The rorty engine has more than enough performance around town and for the occasional highway trip. The four-speed auto does sap some power, but the changes are slick and smooth. The surprise is that it will also cruise at 110km/h (3000 revs) in relative quiet and composure. Occupants are well insulated from wind and road noise.
When we first drove the Alto we were surprised by its big-car ride and levels of refinement on some bumpy back roads. Now we've spent a week in a GLX commuting to and from work, our view has not changed. The ride is composed and handling composed. We've also grown to love the size and the fact that it will slide into small parking spaces that beggar belief.
Another surprise is how the McPherson strut front and multi-link rear suspension soaks up the bumps of rougher undulating roads with composure that would not be out of place in much larger car.

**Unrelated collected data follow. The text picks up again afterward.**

Relaxed surfaces of Zr2SbP (P63/mmc)

Miller indices refer to the conventional cell with roughly a = 3.8 Å, c = 13.3 Å. A slab's termination, or an adsorbate's site, needn't be the most stable one. Unless it was free, the lattice is the bulk crystal's, which may come from another functional.

A (10-10) slab (6 P, 6 Sb and 12 Zr atoms), relaxed in RPBE:
24
Lattice="3.8596 0 0 0 13.469 0 0 0 26.1416" pbc="T T F"
Sb 1.93 3.367 7.362
Zr 0 1.612 8.848
Zr 0 5.123 8.848
P 1.93 0.064 9.668
P 1.93 6.67 9.668
Zr 0 7.962 10.892
Zr 0 12.242 10.892
Sb 0 3.367 11.079
Sb 1.93 10.102 11.706
Zr 1.93 1.38 12.076
Zr 1.93 5.355 12.076
P 0 0 13.071
P 0 6.734 13.071
Zr 1.93 8.114 14.066
Zr 1.93 12.089 14.066
Sb 1.93 3.367 14.435
Sb 0 10.102 15.063
Zr 0 1.227 15.249
Zr 0 5.507 15.249
P 1.93 6.799 16.474
P 1.93 13.405 16.474
Zr 0 8.346 17.294
Zr 0 11.857 17.294
Sb 1.93 10.102 18.78

A (10-10) slab with H added as an adsorbate (1 H, 12 P, 12 Sb and 24 Zr atoms), relaxed in RPBE with the first 26 atoms held:
49
Lattice="7.7191 0 0 0 13.469 0 0 0 26.1416" pbc="T T F"
Sb 1.93 3.367 6.112
Sb 5.789 3.367 6.112
Zr 0 1.612 7.598
Zr 3.86 1.612 7.598
Zr 0 5.123 7.598
Zr 3.86 5.123 7.598
P 1.93 0.064 8.418
P 5.789 0.064 8.418
P 1.93 6.67 8.418
P 5.789 6.67 8.418
Zr 0 7.962 9.642
Zr 3.86 7.962 9.642
Zr 0 12.242 9.642
Zr 3.86 12.242 9.642
Sb 0 3.367 9.829
Sb 3.86 3.367 9.829
Sb 1.93 10.102 10.456
Sb 5.789 10.102 10.456
Zr 1.93 1.38 10.826
Zr 5.789 1.38 10.826
Zr 1.93 5.355 10.826
Zr 5.789 5.355 10.826
P 0 0 11.821
P 3.86 0 11.821
P 0 6.734 11.821
P 3.86 6.734 11.821
Zr 1.921 8.1 12.822
Zr 5.799 8.1 12.822
Zr 1.921 12.103 12.822
Zr 5.799 12.103 12.822
Sb 2.003 3.367 13.051
Sb 5.716 3.367 13.051
Sb 0 10.102 13.812
Sb 3.86 10.102 13.794
Zr 3.86 1.239 13.991
Zr 3.86 5.495 13.991
Zr 0 1.438 14.054
Zr 0 5.297 14.054
H 0 3.367 15.154
P 1.923 6.741 15.215
P 5.797 6.741 15.215
P 1.923 13.463 15.215
P 5.797 13.463 15.215
Zr 0 8.304 16.008
Zr 3.86 8.327 16.007
Zr 0 11.899 16.008
Zr 3.86 11.877 16.007
Sb 1.925 10.102 17.468
Sb 5.795 10.102 17.468

A (10-10) slab with H added as an adsorbate (1 H, 12 P, 12 Sb and 24 Zr atoms), relaxed in RPBE with the first 26 atoms held:
49
Lattice="7.7191 0 0 0 13.469 0 0 0 26.1416" pbc="T T F"
Sb 1.93 3.367 6.112
Sb 5.789 3.367 6.112
Zr 0 1.612 7.598
Zr 3.86 1.612 7.598
Zr 0 5.123 7.598
Zr 3.86 5.123 7.598
P 1.93 0.064 8.418
P 5.789 0.064 8.418
P 1.93 6.67 8.418
P 5.789 6.67 8.418
Zr 0 7.962 9.642
Zr 3.86 7.962 9.642
Zr 0 12.242 9.642
Zr 3.86 12.242 9.642
Sb 0 3.367 9.829
Sb 3.86 3.367 9.829
Sb 1.93 10.102 10.456
Sb 5.789 10.102 10.456
Zr 1.93 1.38 10.826
Zr 5.789 1.38 10.826
Zr 1.93 5.355 10.826
Zr 5.789 5.355 10.826
P 0 0 11.821
P 3.86 0 11.821
P 0 6.734 11.821
P 3.86 6.734 11.821
Zr 1.919 8.129 12.812
Zr 5.8 8.129 12.812
Zr 1.923 12.082 12.813
Zr 5.796 12.082 12.813
Sb 1.928 3.367 13.179
Sb 5.791 3.367 13.179
Sb 3.86 10.102 13.816
Sb 0 10.11 13.859
Zr 0 1.231 14.004
Zr 3.86 1.235 13.991
Zr 0 5.503 13.999
Zr 3.86 5.497 13.995
P 1.925 6.801 15.209
P 5.795 6.801 15.209
P 1.94 13.404 15.21
P 5.779 13.404 15.21
Zr 3.86 8.332 16.041
Zr 3.86 11.848 16.05
Zr 0 8.364 16.064
Zr 0 11.982 16.274
Sb 1.965 10.076 17.542
Sb 5.754 10.076 17.542
H 0 13.06 17.825

A (10-10) slab with Cl added as an adsorbate (1 Cl, 12 P, 12 Sb and 24 Zr atoms), relaxed in RPBE with the first 26 atoms held:
49
Lattice="7.7191 0 0 0 13.469 0 0 0 26.1416" pbc="T T F"
Sb 1.93 3.367 6.112
Sb 5.789 3.367 6.112
Zr 0 1.612 7.598
Zr 3.86 1.612 7.598
Zr 0 5.123 7.598
Zr 3.86 5.123 7.598
P 1.93 0.064 8.418
P 5.789 0.064 8.418
P 1.93 6.67 8.418
P 5.789 6.67 8.418
Zr 0 7.962 9.642
Zr 3.86 7.962 9.642
Zr 0 12.242 9.642
Zr 3.86 12.242 9.642
Sb 0 3.367 9.829
Sb 3.86 3.367 9.829
Sb 1.93 10.102 10.456
Sb 5.789 10.102 10.456
Zr 1.93 1.38 10.826
Zr 5.789 1.38 10.826
Zr 1.93 5.355 10.826
Zr 5.789 5.355 10.826
P 0 0 11.821
P 3.86 0 11.821
P 0 6.734 11.821
P 3.86 6.734 11.821
Zr 1.92 8.107 12.814
Zr 5.799 8.107 12.814
Zr 1.92 12.097 12.814
Zr 5.799 12.097 12.814
Sb 1.988 3.367 13.066
Sb 5.731 3.367 13.066
Sb 0 10.102 13.806
Sb 3.86 10.102 13.79
Zr 3.86 1.239 13.994
Zr 3.86 5.496 13.994
Zr 0 1.379 14.088
Zr 0 5.355 14.088
P 1.932 6.776 15.206
P 5.788 6.776 15.206
P 1.932 13.427 15.206
P 5.788 13.427 15.206
Cl 0 3.367 16.012
Zr 0 8.328 16.019
Zr 3.86 8.345 16.016
Zr 0 11.875 16.019
Zr 3.86 11.858 16.016
Sb 1.926 10.102 17.488
Sb 5.793 10.102 17.488

A (10-10) slab with Cl added as an adsorbate (1 Cl, 12 P, 12 Sb and 24 Zr atoms), relaxed in RPBE with the first 26 atoms held:
49
Lattice="7.7191 0 0 0 13.469 0 0 0 26.1416" pbc="T T F"
Sb 1.93 3.367 6.112
Sb 5.789 3.367 6.112
Zr 0 1.612 7.598
Zr 3.86 1.612 7.598
Zr 0 5.123 7.598
Zr 3.86 5.123 7.598
P 1.93 0.064 8.418
P 5.789 0.064 8.418
P 1.93 6.67 8.418
P 5.789 6.67 8.418
Zr 0 7.962 9.642
Zr 3.86 7.962 9.642
Zr 0 12.242 9.642
Zr 3.86 12.242 9.642
Sb 0 3.367 9.829
Sb 3.86 3.367 9.829
Sb 1.93 10.102 10.456
Sb 5.789 10.102 10.456
Zr 1.93 1.38 10.826
Zr 5.789 1.38 10.826
Zr 1.93 5.355 10.826
Zr 5.789 5.355 10.826
P 0 0 11.821
P 3.86 0 11.821
P 0 6.734 11.821
P 3.86 6.734 11.821
Zr 1.924 8.128 12.797
Zr 5.795 8.128 12.797
Zr 1.91 12.067 12.821
Zr 5.81 12.067 12.821
Sb 1.928 3.378 13.181
Sb 5.791 3.378 13.181
Sb 3.86 10.102 13.812
Sb 0 10.062 13.919
Zr 0 1.237 13.997
Zr 3.86 1.245 13.991
Zr 0 5.52 14.01
Zr 3.86 5.513 13.995
P 1.939 6.837 15.192
P 5.78 6.837 15.192
P 1.921 13.415 15.207
P 5.798 13.415 15.207
Zr 3.86 11.888 16.021
Zr 3.86 8.373 16.057
Zr 0 11.851 16.074
Zr 0 8.163 16.42
Sb 1.979 10.154 17.543
Sb 5.74 10.154 17.543
Cl 0 6.792 18.396

A (10-10) slab (8 P, 8 Sb and 16 Zr atoms), relaxed in r2SCAN:
32
Lattice="3.8427 0 0 0 13.3269 0 0 0 29.4207" pbc="T T F"
Sb 1.921 3.332 7.405
Zr 0 1.564 8.82
Zr 0 5.1 8.82
P 1.921 0.034 9.664
P 1.921 6.63 9.664
Zr 0 7.891 10.906
Zr 0 12.099 10.906
Sb 0 3.332 11.009
Sb 1.921 9.995 11.733
Zr 1.921 1.358 12.02
Zr 1.921 5.306 12.02
P 0 0.02 13.104
P 0 6.643 13.104
Zr 1.921 8.046 14.113
Zr 1.921 11.944 14.113
Sb 1.921 3.332 14.22
Sb 0 9.995 15.201
Zr 0 1.383 15.308
Zr 0 5.281 15.308
P 1.921 6.684 16.317
P 1.921 13.307 16.317
Zr 0 8.021 17.401
Zr 0 11.969 17.401
Sb 0 3.332 17.688
Sb 1.921 9.995 18.412
Zr 1.921 1.228 18.515
Zr 1.921 5.436 18.515
P 0 6.697 19.756
P 0 13.293 19.756
Zr 1.921 8.227 20.601
Zr 1.921 11.763 20.601
Sb 0 9.995 22.016

A (10-11) slab (8 P, 8 Sb and 16 Zr atoms), relaxed in r2SCAN with the first 15 atoms held:
32
Lattice="3.8427 0 0 1.9213 13.7361 0 0 0 29.0542" pbc="T T F"
Sb 1.921 8.354 11.868
P 3.843 4.852 12.137
Sb 1.921 1.351 12.406
Zr 1.921 12.916 13.007
Zr 1.921 5.914 13.545
P 3.843 11.317 13.751
Zr 3.843 2.985 13.957
Zr 1.921 9.719 14.496
Sb 3.843 7.547 15.097
P 1.921 4.046 15.366
Sb 3.843 0.545 15.635
Zr 3.843 12.11 16.236
Zr 3.843 5.108 16.774
P 1.921 10.511 16.98
Zr 1.921 2.179 17.186
Zr 3.843 4.529 8.05
Sb 3.843 1.919 8.91
P 1.921 5.904 8.879
Zr 3.843 13.666 10.01
Zr 3.843 6.669 10.421
P 1.921 12.014 10.437
Zr 1.921 3.757 10.584
Zr 3.843 10.546 11.373
Zr 3.843 8.932 17.674
Sb 1.921 6.787 18.205
P 3.843 3.213 18.675
Sb 3.843 13.461 18.952
Zr 1.921 11.248 19.391
Zr 1.921 4.512 19.86
P 3.843 9.685 20.276
Zr 1.921 7.975 20.749
Sb 3.843 5.913 21.658

A (20-21) slab (14 P, 14 Sb and 28 Zr atoms), relaxed in r2SCAN with the first 27 atoms held:
56
Lattice="3.8427 0 0 1.9213 26.8608 0 0 0 28.7915" pbc="T T F"
Zr 3.843 20.647 11.692
Zr 1.921 13.897 11.967
P 3.843 5.788 12.073
Zr 3.843 24.538 12.178
Zr 1.921 17.789 12.453
Sb 1.921 2.344 12.761
P 3.843 12.4 12.898
Sb 1.921 22.455 13.036
Zr 1.921 7.011 13.343
Zr 3.843 0.261 13.619
P 3.843 19.012 13.724
Zr 1.921 10.902 13.829
Zr 3.843 4.152 14.104
Sb 1.921 15.568 14.412
P 3.843 25.624 14.549
Sb 3.843 8.819 14.687
Zr 1.921 20.235 14.995
Zr 3.843 13.485 15.27
P 1.921 5.375 15.375
Zr 1.921 24.126 15.48
Zr 3.843 17.376 15.756
Sb 3.843 1.932 16.063
P 1.921 11.987 16.201
Sb 3.843 22.043 16.338
Zr 3.843 6.598 16.646
Zr 3.843 26.709 16.921
P 1.921 18.599 17.026
Sb 1.921 16.466 7.679
Zr 3.843 4.992 8.02
P 1.921 6.423 8.715
Zr 3.843 14.498 8.819
Sb 3.843 2.525 9.241
Zr 3.843 18.051 9.29
P 1.921 12.865 9.467
Zr 3.843 7.387 10.144
P 1.921 19.492 10.33
Zr 1.921 0.662 10.542
Zr 3.843 11.459 10.564
Zr 1.921 4.528 10.686
P 1.921 25.925 11.142
Sb 3.843 15.981 11.205
Sb 1.921 9.318 11.254
Zr 3.843 10.509 17.082
Zr 1.921 3.852 17.362
Sb 3.843 15.161 17.802
Sb 1.921 8.436 17.868
P 1.921 25.252 17.972
Zr 3.843 19.96 18.175
Zr 1.921 13.02 18.502
Zr 3.843 23.604 18.648
P 3.843 4.94 18.771
P 3.843 11.575 19.569
Zr 1.921 6.379 19.789
Sb 1.921 21.607 19.751
Zr 1.921 9.937 20.242
Sb 3.843 7.998 21.396

A (10-12) slab (8 P, 8 Sb and 16 Zr atoms), relaxed in r2SCAN:
32
Lattice="3.8427 0 0 0 14.8965 0 0 0 27.1416" pbc="T T F"
Zr 0 3.518 7.929
Sb 0 0.788 8.321
Zr 1.921 13.551 9.046
P 1.921 4.611 9.069
P 0 11.838 9.094
Sb 0 7.941 9.488
Zr 1.921 10.165 9.645
Zr 1.921 2.205 10.343
Zr 0 5.19 10.69
Sb 1.921 14.422 11.692
Zr 0 12.162 11.796
P 0 2.896 12.018
P 1.921 10.44 12.16
Zr 0 8.697 12.397
Sb 1.921 6.471 12.522
Zr 0 0.779 13.576
Zr 1.921 3.71 13.565
Sb 0 12.914 14.619
Zr 1.921 10.688 14.745
P 0 8.944 14.981
P 1.921 1.593 15.123
Zr 1.921 7.223 15.346
Sb 0 4.963 15.45
Zr 1.921 14.195 16.452
Zr 0 2.284 16.799
Zr 0 9.219 17.496
Sb 1.921 11.444 17.654
P 1.921 7.547 18.048
Zr 0 5.834 18.096
P 0 14.774 18.072
Sb 1.921 3.7 18.82
Zr 1.921 0.97 19.213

Thanks to the strong body, the Alto feels more substantial than it really is and the six standard airbags and stability control are welcome. The full-size spare tyre is also welcome in the segment. The added safety features are welcome but in reality, most drivers will never exceed the car's handling limits.
Visually the car benefits from its European design input, with a cohesive tall-body look within its compact dimensions, set off with oversized headlights.
In profile the car has a wedge shape courtesy of a rising shoulder line along the rear door. At the back, the truncated rear has a wide opening hatch with large tail-lights set high into the C-pillar.
Inside, the cabin is sturdy and modern, despite the extensive use of hard plastics. This is Suzuki's first car out of India and it is a good effort. Despite reasonable storage space some of the creature comforts we have come to expect are missing.
Suzuki has fixed the lack of a proper glovebox lid, but there's no a manually dipping interior rear view mirror. The exterior mirrors are also manually adjustable only and the car's horn sounds like the frantic cry of a budgie.
A grippier steering wheel would be a nice touch too as the plastic tiller on the test car was a bit slippery. At least both the driver and front seat passenger do well in the comfort stakes. Occupants sit high and there is plenty of leg and headroom even if you sit shoulder to shoulder with your passenger.
The SX4-sourced seats are supportive and comfy but when you jump into the back seat, legroom is modest. The boot too is tiny. We suspect many owners will just flip the 50/50 split back seats down and use it as a comfortable two-seater and occasional four-seater.
We love the Alto's cheeky looks and thrifty economy. Being a Suzuki, the running costs should also be low. But its biggest advantage also remains its biggest challenge.
Buyers will obviously compare the car's size and on-road price to dominate players like the Hyundai Getz, Toyota Yaris and Mazda2. Prospective Alto shoppers may also be wooed away by the slightly larger Swift.